IGWEBUIKE AND THE RESOLUTION OF THE POLARITY OF THE PHILOSOPHY OF LAW
Abstract
This paper attempt a resolution of the apparent polarity occasioned by naturalism and positivism in the philosophy of law and this I intend to achieve using the instrumentality of the complimentary temper of the philosophy of Igwebuike. Consequently, this paper is divided into five sections: the first section concerns itself with the question of the polarity of positivism and naturalism in the philosophy of law; the second section deals with complimentarity as the essence of Igwebuike philosophy; the third section attempts a resolution of the polarity of the philosophy of law using the philosophy of Igwebuike. The fourth and the final section evaluate and bring the discourse to a close. An attempt at resolving this polarity has taken this paper through the philosophy of Igwebuike which argues for the harmonization of opposites and the treatment of the same in complementary terms. Following from the submission of Igwebuike philosophy which holds that there is power in numbers and that there is no task that can defile the collective capacity of the a people working within the dictates of Igwebuike, this paper argues that the fusion of the apparent contraries to form a continuum is imperative.
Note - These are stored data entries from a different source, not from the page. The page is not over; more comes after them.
# Surrogate-model predictions for materials that may not exist

| Formula | Symmetry | Case | Functional | Remark | Result |
|---|---|---|---|---|---|
| Mg2MnSbO6 | P1 | at 300 K | ML-r2SCAN+U | - | isotopically pure lattice thermal conductivity 11.6 W/(m K) |
| zinc telluride/aluminum phosphide heterostructure, strained to GaSb (110) | - | - | ML-HSE06 + spin-orbit coupling | this method failed a lab check | Ev(first layer) - Ev(second layer) 0.31 eV |
| molybdenum(IV) telluride (MoTe2) | R3m | ruthenium substituting for molybdenum (Ru_Mo) | ML-r2SCAN+rVV10 with HSE06 band edges | further charges may be stable | ε(+/0) − Ev 0.29 eV |
| Ag6BaAs4 | I4/mmm | (107) surface plane | ML-r²SCAN | - | vacuum work function 4.27 eV |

The conclusion that is reached in the paper therefore is that, for law and the philosophy of law to achieve one of its major tasks which is social change and development, the connection or affiliation in solidarity and complementarity by both the naturalists and the positivists schools of thought in legal philosophy on the one hand and the conception of morality and law as two sides of the coin of social change and control is both imperative and timely.